Thursday, July 17, 2025

Hell Is Other People's Misconceptions

New Delhi from space, photographed by the ESA's Copernicus Sentinel-2 satellites

Spend enough time on Reddit, and you inevitably learn odd things about other people. I've learned, for example, that if you put an unlabeled map of a fictional world (or even the real one) in front of a bunch of nerds and ask them where civilizations should develop and where large cities should appear, the vast majority of them will point to the mouths or deltas of that map's largest rivers. Which is wrong! And who can stand to see other people be wrong on the internet? Not I.

* * * 

You can get pretty far into the weeds trying to define “civilization” and pinpoint the places where it independently arose, but it's not much of an oversimplification to say that it happened, at least on our planet, in river valleys. In valleys along the Mexican Gulf Coast, the Olmec civilization emerged; in valleys along the Peruvian Pacific Coast, the Caral–Supe civilization. (These were actually pretty close to the sea, with cities like La Venta and Caral being within a day's walking distance of the shore, but still: river valleys.) The Egyptian civilization, famously, emerged in the Nile valley, far upstream of the river's enormous delta. Where exactly civilization first appeared in the Fertile Crescent is kind of an open question, but all of the likely sites are, you guessed it, river valleys, and of course the famous city-states that went on to invent writing, math, the wheel, and boots appeared along the banks of the Tigris and Euphrates. Likewise, the exact spot where civilization first appeared in China, insofar as you can identity such a thing exactly (you can't), is disputed, but basically: the Yellow, Yangtze, and Liao valleys. And the Indus Valley Civilization? It's right there in the name.

So, okay, they form upstream, but then they move down to the shore, right? Well, yes and no.
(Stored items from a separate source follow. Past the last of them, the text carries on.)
Simulation summary

CsCl-type LiPd [Pm-3m], +1% biaxial strain in the (111) plane
functional: r2SCAN
average volume per atom: 13.1 A^3/atom
measured: unstrained LiPd (Pm-3m): volume 13.19 Å³/atom (diffraction)

LaCuZnGa2 [I-4m2]
functional: r2SCAN
ΔEf: -0.54 eV/atom

ScTiB4 [P6/mmm], 2 + 2 superlattice
functional: r2SCAN
density of states within about 0.4 eV of the Fermi energy: 0.216 states/eV per atom

AlIn2Pd9 [Immm, No. 71]
functional: vdW-DF-cx
remark: doubtful: it includes the strain energy of another functional's geometry
ΔEf: -0.49 eV/atom

Br4HgLi2 [I-42m, No. 121], external pressure of 1.5 GPa
functional: HSE06
calculated direct gap Eg,dir: 3.321 eV

TlAgSe [P4/nmm]
functional: PET-MAD-S 1.6 (machine-learned potential)
ΔEf: -0.33 eV/atom
measured: TlAgSe (phase not stated): formation enthalpy -75.8 kJ/mol (298 K, EMF)

Cu2SrTe2 [I4/mmm, No. 139]
functional: PBEsol
remark: doubtful: the gap is so narrow that the bands may be inverted
directionally averaged hole effective mass (harmonic mean): 0.426 m_e

V4SiTe8 [F-43m]
functional: LDA
remark: doubtful: it includes the strain energy of another functional's geometry
ΔEf: -0.27 eV/atom

AuLiZr [I4mm, No. 107]
functional: r2SCAN
ΔEf: -0.29 eV/atom

Cs2Mg3Zr2S8 [P-1]
functional: LDA
remark: doubtful: it includes the strain energy of another functional's geometry
ΔEf: -1.50 eV/atom

AlB2-type B2Mg
functional: CHGNet 0.3.0 (machine-learned potential)
average volume per atom: 9.6 A^3/atom
measured: volume 9.68 Å³/atom (diffraction)

ordered Hf0.6Zr0.4S1.2Se0.8 [P3m1, No. 156], external pressure of 0.5 GPa
functional: HSE06+D3(BJ)
calculated direct gap Eg,dir: 1.377 eV

B4FeMnRe2 [Pm, No. 6]
functional: r2SCAN
theoretical density: 11.83 g/cm3
mean NN distance: 2.028 Å
length of lattice vector a: 4.278 Å
lattice parameter b: 3.021 Å
c-axis lattice parameter: 5.715 Å
β (conventional cell): 90.03 deg

MgCdGe2P3As [P1], +4.5% uniaxial strain along [010], other dimensions held
functional: PET-OMAD-S (machine-learned potential)
elastic strain energy: 13.70 meV per atom
σ_uniaxial (tensile > 0): 4.187 GPa

CaCd2Te4Zn [R3m, No. 160]
functional: HISS+SOC
calculated direct gap Eg,dir: 1.700 eV

CdTe3Zn2 [Cc, No. 9], biaxially strained by -1.5% in the (001) plane
functional: DD-RSH-CAM
calculated E_gap: 2.31 eV

AgScSe2 [I-42d, No. 122]
functional: r2SCAN
remark: without LO-TO splitting
highest-frequency Γ mode without LO–TO splitting: 281 cm⁻¹

tetragonal WO3 [P4/ncc], -1% biaxial strain in the (001) plane
functional: r2SCAN
remark: doubtful
shortest O nearest-neighbour distance: 1.737 Å

Ca6O2Se3 [C2/m, No. 12], (001) in-plane biaxial strain of +1%, no out-of-plane cell relaxation
functional: r2SCANh
calculated E_gap: 0.78 eV

Ba3O9TiZr2 [P-3m1, No. 164]
functional: MACE-MPA-0 (machine-learned potential)
ΔEf: -3.33 eV/atom

CuTl3Sb2Te2 [P-4m2]
functional: PBEsol
ΔEf: 0.06 eV/atom

GaNiV [I4mm, No. 107]
functional: HSE06
calculated E_gap: 0.00 eV

HgZn3STe3 [P3m1], +1.6% biaxial strain in the (10-10) plane
functional: PBEsol
remark: without LO-TO splitting
highest-frequency Γ mode without LO–TO splitting: 294 cm⁻¹

GaInO3 II, -1.5% [11-20] uniaxial strain
functional: PET-OMat-S (machine-learned potential)
average volume per atom: 12.0 A^3/atom
measured: unstrained GaInO3 (P63/mmc): volume 11.42 Å³/atom (diffraction)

At the r²SCAN+rVV10 level, rhombohedral CsGeBr3 (R3m) shows a total magnetic moment per atom of 0.00 μB/atom.

According to r²SCAN+U, Li2FeF4 (No. 123) has a total magnetic moment per atom of 0.00 μB/atom.

According to DFT (r2SCAN), La2MnIrN4 (No. 62) has a total magnetic moment per atom of 0.00 μB/atom.

According to DFT (r2SCAN), SrPtSe2 (No. 63) has a total magnetic moment per atom of 0.00 μB/atom.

Mostly no, at least until modern times. River mouths were generally unsuitable for ancient cities both because of a lack of fresh water (estuarine water is brackish) and because river sedimentation caused floods and led the watercourse to shift regularly, which could drown a settlement or leave it stranded inland. Dredging, canal-building, and aqueducts (among other technologies) made it feasible to put large cities near river mouths, but even then, a city like Alexandria is actually well to the west of the river. (And of course Alexandria was a classical-era Greek city, not an ancient Egyptian one; every major ancient Egyptian city was built above the Nile delta, and even Canopus and Heracleion, the much smaller predecessors of Alexandria, were just west of the delta.)
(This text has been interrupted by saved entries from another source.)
Simulation summary

gaseous ZrPhCl3, name: trichloro(phenyl)zirconium by ωB97X-D3(BJ) → Hirshfeld charge on Zr 0.64 e, Hirshfeld charge on the phenyl ligand -0.09 e, Hirshfeld charge on each Cl atom -0.18 e
gaseous ZrF3⁻, singlet, anion of: zirconium trifluoride by ωB97X-D3(BJ) → Hirshfeld charge on Zr 0.04 e, Hirshfeld charge on each F atom -0.35 e
gaseous ZrClBr3⁺, doublet, cation of: tribromochlorozirconium by ωB97X-D3(BJ) → Hirshfeld charge on Zr 0.70 e, Hirshfeld charge on Cl -0.05 e, least positive Hirshfeld partial charge among the bromine atoms 0.01 e, most positive Hirshfeld charge on a single Br atom 0.17 e, integrated spin density on the Zr atom (Hirshfeld partitioning) -0.01, integrated spin density on the Cl atom (Hirshfeld partitioning) 0.00
gaseous Zr(NEtMe)2, name: bis(ethylmethylamido)zirconium by ωB97X-D3(BJ) (remark: a ground state's spin is unsure) → Hirshfeld charge on Zr 0.26 e, Hirshfeld charge on each ethylmethylamido ligand -0.12 e
gaseous ZrF4(C2H4)⁺, doublet, in loosely held pieces, cation of: (ethylene)tetrafluorozirconium by ωB97X-D3(BJ) → Hirshfeld charge on Zr 1.13 e, least positive Hirshfeld partial charge among the fluorine atoms -0.23 e, most positive Hirshfeld charge on a single F atom -0.19 e, integrated spin density on the Zr atom (Hirshfeld partitioning) 0.01, least positive Hirshfeld spin population of any fluorine atom 0.00, highest F Hirshfeld spin population 0.08
gaseous ZrH3(SH)⁺, doublet, rearranged, cation of: trihydrido(sulfanyl)zirconium by ωB97X-D3(BJ) → Hirshfeld charge on Zr 0.93 e, integrated spin density on the Zr atom (Hirshfeld partitioning) 0.89
gaseous ZrMeCl3⁺, doublet, cation of: trichloro(methyl)zirconium by ωB97X-D3(BJ) → Hirshfeld charge on Zr 0.80 e, sum of Hirshfeld atomic charges over the CH3 ligand 0.36 e, Hirshfeld charge on each Cl atom -0.05 e, integrated spin density on the Zr atom (Hirshfeld partitioning) 0.21, Hirshfeld spin population on CH₃ 0.78, Hirshfeld ρs per Cl atom 0.00
gaseous Zr(CH2Ph)Cl3, name: (benzyl)trichlorozirconium by ωB97X-D3(BJ) → Hirshfeld charge on Zr 0.57 e, Hirshfeld charge on the benzyl ligand 0.04 e, least positive Hirshfeld partial charge among the chlorine atoms -0.24 e, most positive Hirshfeld charge on a single Cl atom -0.19 e
gaseous Zr(GeH3)Cl3⁺, doublet, cation of: trichloro(germyl)zirconium by ωB97X-D3(BJ) → Hirshfeld charge on Zr 0.70 e, Hirshfeld charge on the germyl ligand 0.50 e, Hirshfeld charge on each Cl atom -0.06 e, integrated spin density on the Zr atom (Hirshfeld partitioning) 0.18, Hirshfeld spin population on the germyl ligand 0.74, Hirshfeld ρs per Cl atom 0.02
gaseous ZrCp(NH2)2, name: diamido(cyclopentadienyl)zirconium by ωB97X-D3(BJ) → Hirshfeld charge on Zr 0.48 e, Hirshfeld charge on the Cp ligand -0.07 e, sum of Hirshfeld atomic charges within each amido ligand -0.21 e, integrated spin density on the Zr atom (Hirshfeld partitioning) 0.86, integrated spin density on the cyclopentadienyl moiety (Hirshfeld partitioning) 0.12, Hirshfeld spin population of each amido (NH₂) group 0.01
gaseous Zr(SiMe3)Cl3⁺, doublet, cation of: trichloro(trimethylsilyl)zirconium by ωB97X-D3(BJ) → Hirshfeld charge on Zr 0.70 e, Hirshfeld charge on the trimethylsilyl ligand 0.57 e, Hirshfeld charge on each Cl atom -0.09 e, integrated spin density on the Zr atom (Hirshfeld partitioning) 0.48, Hirshfeld spin population on the trimethylsilyl ligand 0.51, Hirshfeld ρs per Cl atom 0.00
gaseous Zr(SH), name: (sulfanyl)zirconium by ωB97X-D3(BJ) (remark: a ground state's spin is unsure; the neutral has a lower form) → Hirshfeld charge on Zr 0.24 e, sum of Hirshfeld atomic charges over the SH fragment -0.24 e, integrated spin density on the Zr atom (Hirshfeld partitioning) 2.91, Hirshfeld spin population on the sulfanyl ligand 0.09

Computed values

Compound & Space group & System & Theory & Remark & Result \\
\hline
a-SiO$_2$ with a free-OH surface coverage of 1.4 groups/nm² & - & etch step (*O)3Si(OH) + HF(g) → (*O)3SiF + H2O(g) (HF replacing OH), at the Si atom initially coordinated to four O atoms at 1.62, 1.64, 1.64 and 1.66 Å, breaking the 1.62 Å bond, 1.45 nm² supercell & RPBE//r2SCAN+rVV10 & r2SCAN+rVV10 missed its lab check on barriers; one patch of a glass that a learned potential made; one site of one small amorphous model; other bonds change too; the surface is metastable, as it has a lower form & activation energy from the adsorbed state 1.17 eV; TS energy relative to isolated reactants 1.12 eV; E$_a$,rev (from adsorbed products) 1.43 eV \\
hydroxylated MgO(111), with 13.1 bridging OH per nm² & - & band of the umbrella of CH3 bonded to Si (3 modes per cell) at the reacting site after the step O-H* + SiMe3(NMe2) → O-SiMe3* + HNMe2, simulation cell of 0.9 nm² & rev-vdW-DF2 & not checked against measurements; the product may have lower forms & I$_{IR}$ per cell (E ⊥ surface) 25 km/mol \\
gaseous SiHMeCl & - & name: chlorohydrido(methyl)silicon & ωB97X-D3(BJ) & - & integrated Hirshfeld spin density on the methyl group 0.10; integrated spin density on the Cl atom (Hirshfeld partitioning) 0.10 \\
free-standing (010) slab of monoclinic (P21/c) ZrO$_2$ with 6 cation layers & - & substitutional NH on O sites, 1 per side per 27 Å² cell & r2SCAN on r2SCAN+rVV10 geometries & not checked against measurements; sensitive to the arrangement of H & magnitude of the vacuum-level offset between the two faces 0.00 eV \\
cubic rhodium aluminide (RhAl) & Pm-3m & unsupported nanowire of diameter 1.46 nm with its axis along [100], made, 38-atom Al$_{19}$Rh$_{19}$ repeat unit, axial transport at 300 K & RPBE on rescaled r2SCAN geometries & not checked against measurements & ballistic conductance 10.1 G₀; ballistic conductance normalised to cross-sectional area 0.451 ×10¹⁵ S/m²; ballistic G/A as a fraction of the bulk value 0.942; fraction of bulk conductivity at the same constant scattering time 0.765 \\
gas-phase reaction [MgMe2]2 → 2 MgMe2 & - & - & a collision-limit estimate on ωB97M-V//PBE0-D3(BJ) & not checked against measurements & maximum possible log10 k∞ at 200 °C, k∞ in s⁻¹ 5.5; maximum possible log10 k∞ at 300 °C, k∞ in s⁻¹ 7.4; maximum possible log10 k∞ at 400 °C, k∞ in s⁻¹ 8.7 \\
gas-phase reaction ZnH(NEt2) → Zn + HNEt2 & - & - & PBE0-D3(BJ) & not checked against measurements & enthalpy of activation at 298 K (one step) 243.4 kJ mol⁻¹; ΔS‡ (298 K, 1 bar), one step 4 J/(mol K) \\
adsorbed NH$_3$ + adsorbed O → adsorbed NH$_2$ + adsorbed OH on Al-terminated RuAl(100) & - & - & harmonic transition-state theory on rev-vdW-DF2 & this method missed its lab check on barriers & log10(k$_{rev}$/s⁻¹) at 300 °C, per site at unit coverages 10.0 \\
DFT results

Task: estimate the HSE06 result for CuAg3Cd2Ge2Te8 (C2) (remark: doubtful: it includes the strain energy of another functional's geometry).
Answer: ΔH_mix relative to Cu2CdGeTe4 (I-42m) and Ag2CdGeTe4 (I-42m) 2.873 meV per atom

Task: estimate the optB86b-vdW result for a (100) slab of YAu2Ga2 (P4/nmm, No. 129) (10.6 Å thick) (remark: doubtful: it includes the strain energy of another functional's geometry).
Answer: surface energy 1.20 J/m^2

Task: estimate the BEEF-vdW result for the neutral v_Al defect (site 1 of 2) in V12Al3Sn (Pmmm, No. 47) (32-atom supercell).
Answer: electronic density of states near the Fermi level (within about 0.4 eV) 1.340 states/eV per atom

Task: estimate the r2SCAN+rVV10 result for the Ra_Cs defect (10-fold site) in Cs3MnI5 (I4/mcm, No. 140) (sublattice concentration 1/12).
Answer: theoretical widest band gap in the vicinity of the Fermi level 3.136 eV and theoretical ε(lowest unoccupied) − ε(highest occupied) 0.000 eV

| compound | symmetry | method | theoretical least direct gap [eV] | lab value |
|---|---|---|---|---|
| PdRb2C2 | Pbcn, orthorhombic | HSE06 | 2.64 | PdRb2C2 (P-3m1): smallest direct gap 2.77 eV (powder, diffuse reflectance) |
| Pt2TlS3 | P63mc, hexagonal | r²SCAN+rVV10 | 1.38 | - |
| AgNO2 | Imm2 | HSE06 | 3.37 | - |
| SnKN | P63mc, hexagonal | optB86b-vdW | 1.24 | - |
| defect stannite Ga2ZnSe4 | I-42m, tetragonal | HSE06 | 2.09 | band gap 2.32 eV (defective stannite, single crystal, 298 K, optical absorption) |
| MgCs4IBr5 | Cc, monoclinic | r2SCAN | 4.30 | - |
| CsIF | I4/mmm | r2SCAN | 2.28 | - |
| CuAsTe2 | P63mc, hexagonal | PBE | 0.34 | - |
| CdSbBr2 | P-3m1 | HSE06 | 1.14 | - |
| TaLiO2 | P63/mmc, hexagonal | HSE06 | 2.71 | - |
| Rb4BaBi2 | R3m | HSE06 | 0.85 | - |
| Co2KO4H | P-3m1, trigonal | HSE06 | 4.19 | - |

| Formula | Symmetry | System | Functional | Result |
|---|---|---|---|---|
| HfVO₄(010) surface | Pc | t_film = 9.9 Å | PW91 | electron affinity (EA) 4.42 eV |
| Hf₂ZrSe₆ | P3̄1m | ultrathin sheet, number of layers: 2 | PBE+D3(BJ) | calculated direct band gap 1.197 eV |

Many major ancient port cities, like Carthage and Constantinople, weren't built anywhere near major rivers, but rather on peninsulas that controlled sea lanes; they depended on huge rainwater cisterns and aqueducts to sustain them. Few major Mesoamerican cities were built on the coast, and fewer still along large rivers. The one urban civilization in North America that built along a major river, the Mississippians, did so 1,000 kilometers from the ocean.

Even today, most of the world's largest cities are not coastal. Delhi, São Paulo, Mexico City, Chengdu, Cairo, Beijing, Dhaka, Tehran, Kolkata, Guangzhou, Moscow, Paris, Seoul, London, Kuala Lumpur, Johannesburg, Kinshasa, Wuhan, Riyadh: all inland. Most of the major coastal cities today have colonial-era foundations (Karachi, New York, Rio de Janeiro, Buenos Aires, Chennai, Mumbai, Lagos, Manila, etc.) or are otherwise recent developments (Tianjin, Shenzhen, Saint Petersburg, Dubai, etc.).
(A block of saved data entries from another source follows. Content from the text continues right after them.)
Calculated properties

DFT-HSE06 run on AlB3N4 in P3m1, (11-20) surface, 4.1 Å film finished: computed smallest valence-to-conduction band gap at the same k-point = 2.982 eV
DFT-r2SCAN run on (110) BSbO4 surface in I4_1/amd, no. 141, 8.9-Å-thick slab finished: mean nearest-neighbour distance = 1.586 Å, height difference between the highest and lowest nuclei in the film = 8.522 Å, smallest interatomic separation = 1.471 Å
PBE+D3(BJ) run on HfSeTe in P3m1, no. 156, free-standing 2D crystal, layer number N = 1 finished: mean nearest-neighbour distance = 2.741 Å, geometric thickness (center to center of the outermost atoms) = 3.364 Å, length of lattice vector a = 3.823 Å
DFT-PBEsol run on Sr2Mg3InAg2 in I4mm, no. 107 finished: density of states within about 0.4 eV of the Fermi energy = 0.547 states/eV per atom
DFT (LDA) run on brookite TiO2 in Pbca, (010) surface, 9.2 Å film (remark: doubtful: it includes the strain energy of another functional's geometry) finished: surface energy γ = 1.2 J m⁻²; vs observed: TiO2 (brookite, Pbca): mean surface energy 1 J/m² (calorimetry)
DFT-PBE run on ScIn3O6 in R3, no. 146, Cd(In) (site 3 of 3), 1/12 substitution (remark: doubtful: it includes the strain energy of another functional's geometry) finished: ΔE_sub = 2.5 eV
r2SCAN+rVV10 run on 2H-tungsten disulfide in P6_3/mmc, no. 194, Cr(W), 1/8 substitution (remark: doubtful) finished: ΔE_sub = 0.9 eV
PBE+D3(BJ) run on BiSbSe2I2 in P21/m, sheet, 1 layer finished: cleavage energy = 0.4 J m⁻²
DFT-HSE06 run on (100) BaCdPF surface in P4/nmm, no. 129, 10.9-Å-thick slab finished: computed smallest valence-to-conduction band gap at the same k-point = 1.763 eV
PW91 run on CaRh2O4 in Fd-3m, no. 227, F(O), 6.25% F-doped finished: total spin moment per cell = 0.988 μ_B, largest atomic spin magnetic moment = 0.307 μ_B
r2SCAN+rVV10 run on PbSi5C6 in Pm, neutral Si vacancy (site 3 of 5), 24-atom cell, from the pure elements (remark: doubtful: it includes the strain energy of another functional's geometry) finished: formation enthalpy = 6.5 eV
DFT-PBEsol run on (11-20) TaHgS2 surface in R-3m, no. 166, 8.3-Å-thick slab finished: computed energy gap = 0.0 eV
DFT-PBEsol run on (11-20) CuPt-ordered In2SbAs surface in R3m, no. 160, 4.4-Å-thick slab finished: surface energy γ = 0.4 J m⁻²
DFT (LDA) run on (001) rock-salt cesium chloride surface in Fm-3m, no. 225, 3.5-Å-thick slab finished: computed smallest valence-to-conduction band gap at the same k-point = 4.320 eV; vs observed: bulk CsCl (CsCl type, Pm-3m): band gap 8.3 eV (mostly low-temperature values)
MACE-MPA-0 (machine-learned potential) run on InBAlAs3 in Imm2, no. 44, Al(In)^0, vs. pure elements, 30 atoms/cell finished: formation enthalpy = -0.7 eV
SevenNet-0 (machine-learned potential) run on MgZn2S2Se in P3m1, no. 156, Se(i)^0, vs. pure elements, 24 atoms/cell finished: formation enthalpy = 2.1 eV
DFT-PBEsol run on fcc magnesium finished: density of states within about 0.2 eV of the Fermi energy = 0.481 states/eV per atom, average band velocity magnitude at EF = 10.87 10⁵ m/s
DFT (LDA) run on GaB₅P₃As₃ in P3m1, #156, substitutional zinc impurity at the boron site (site 3 of 5), 1 in every 15 substituted (remark: doubtful: it includes the strain energy of another functional's geometry) finished: ΔE_sub = 0.6 eV
DFT-PBEsol run on ScGaIn2O6 in R3, no. 146 finished: V/N = 12 Å3/atom
DFT-PBE run on AlGaMgO4 in R3m, (11-20) surface, 6.3 Å film finished: surface energy γ = 0.7 J m⁻²
DFT-PBE run on Ga5AlN3P3 in P3m1, neutral Ga vacancy (site 5 of 5), 48-atom cell (remark: doubtful: the moment doesn't fit the electron count, so bands are partly filled on this k-mesh) finished: total spin moment per cell = 1.16 μ_B, largest atomic spin magnetic moment = 0.156 μ_B
AM05 run on L11 PtCu in R-3m, (10-10) surface, 6.3 Å film finished: density of states within about 0.2 eV of the Fermi energy = 0.848 states/eV per atom
SevenNet-0 (machine-learned potential) run on MgZnF4 in Cmmm, no. 65 finished: B0 = 93 GPa
PET-OMat-S+D3(BJ) (machine-learned potential) run on Si6ON7 in Pm, no. 6, intermediate pair finished: pair association energy (negative favors association) = 1.407 eV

{"formula": "monoclinic HfO2", "sg": "P21/c", "case": "La on Hf's site next to a vacancy of O, on the O site with 3 Hf neighbours at a mean 2.08 Å, net spin 0 μB at charge +1 and 1 μB at charge 0", "xc": "r2SCAN", "remark": "such values missed their lab check", "ΔE_rel at q = +1, initial geometry q = 0 [eV]": 1.15, "Huang–Rhys S of the final charge state +1 after a vertical transition at the geometry of charge state 0": 38, "effective phonon energy ħΩ in charge state +1, along the +1/0 configuration coordinate [meV]": 25, "ΔE_rel at q = 0, initial geometry q = +1 [eV]": 1.18, "Huang–Rhys S of the final charge state 0 after a vertical transition at the geometry of charge state +1": 36, "effective phonon energy ħΩ in charge state 0, along the +1/0 configuration coordinate [meV]": 28}
{"formula": "β-Si3N4", "case": "Si-site Ag (AgSi), net spin 2 μB at charge -1 and 1 μB at charge -2", "xc": "r2SCAN", "remark": "such values missed their lab check", "ΔE_rel at q = -1, initial geometry q = -2 [eV]": 0.51, "Huang–Rhys S of the final charge state -1 after a vertical transition at the geometry of charge state -2": 9.6, "effective phonon energy ħΩ in charge state -1, along the -1/-2 configuration coordinate [meV]": 37, "ΔE_rel at q = -2, initial geometry q = -1 [eV]": 0.54, "Huang–Rhys S of the final charge state -2 after a vertical transition at the geometry of charge state -1": 10, "effective phonon energy ħΩ in charge state -2, along the -1/-2 configuration coordinate [meV]": 40}
{"formula": "4H-SiC", "sg": "P6_3mc", "case": "Cl–vacancy defect pair (ClC–VC), on the hexagonal site of C and the hexagonal site of C, net spin 0 μB at charge +1 and 1 μB at charge 0", "xc": "HSE06", "remark": "such values missed their lab check", "ΔE_rel at q = +1, initial geometry q = 0 [eV]": 0.70, "Huang–Rhys S of the final charge state +1 after a vertical transition at the geometry of charge state 0": 13, "effective phonon energy ħΩ in charge state +1, along the +1/0 configuration coordinate [meV]": 52, "ΔE_rel at q = 0, initial geometry q = +1 [eV]": 0.44, "Huang–Rhys S of the final charge state 0 after a vertical transition at the geometry of charge state +1": 8.4, "effective phonon energy ħΩ in charge state 0, along the +1/0 configuration coordinate [meV]": 47}
{"formula": "quartz (SiO2)", "sg": "P3_221", "case": "Si-site Hg (HgSi), net spin 1 μB at charge +1 and 0 μB at charge 0", "xc": "r2SCAN", "remark": "it has rearranged away from the named sites; the same atoms are lower as another defect; from an extrapolated curve; such values missed their lab check", "ΔE_rel at q = +1, initial geometry q = 0 [eV]": 0.61, "Huang–Rhys S of the final charge state +1 after a vertical transition at the geometry of charge state 0": 13}
{"formula": "diamond cubic Si", "case": "Sb–N defect pair (Sb_Si–N_i), net spin 0 μB at charge +2 and 1 μB at charge +1", "xc": "DD-r2SCAN", "remark": "such values missed their lab check", "ΔE_rel at q = +2, initial geometry q = +1 [eV]": 0.15, "Huang–Rhys S of the final charge state +2 after a vertical transition at the geometry of charge state +1": 7.6, "effective phonon energy ħΩ in charge state +2, along the +2/+1 configuration coordinate [meV]": 20, "ΔE_rel at q = +1, initial geometry q = +2 [eV]": 0.12, "Huang–Rhys S of the final charge state +1 after a vertical transition at the geometry of charge state +2": 4.8, "effective phonon energy ħΩ in charge state +1, along the +2/+1 configuration coordinate [meV]": 25}
{"formula": "hexagonal GaN", "case": "Tc on Ga's site, net spin 2 μB at charge +2 and 1 μB at charge +1", "xc": "DD-r2SCAN", "remark": "such values missed their lab check", "ΔE_rel at q = +2, initial geometry q = +1 [eV]": 0.54, "Huang–Rhys S of the final charge state +2 after a vertical transition at the geometry of charge state +1": 11, "effective phonon energy ħΩ in charge state +2, along the +2/+1 configuration coordinate [meV]": 43, "ΔE_rel at q = +1, initial geometry q = +2 [eV]": 0.54, "Huang–Rhys S of the final charge state +1 after a vertical transition at the geometry of charge state +2": 11, "effective phonon energy ħΩ in charge state +1, along the +2/+1 configuration coordinate [meV]": 42}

There are some interesting exceptions (most big Japanese cities, and particularly Osaka, which has been a major port for almost 2,000 years; Jakarta; Shanghai and Hangzhou; and of course Istanbul), but they are unusual. Even with centuries of colonialism and globalized trade having driven the development of huge ports on every populated seaboard, and in spite of a colossal population boom in the last hundred years, the vast majority of the world's population still lives inland; fewer than 30% of us live within 50 kilometers of the coast.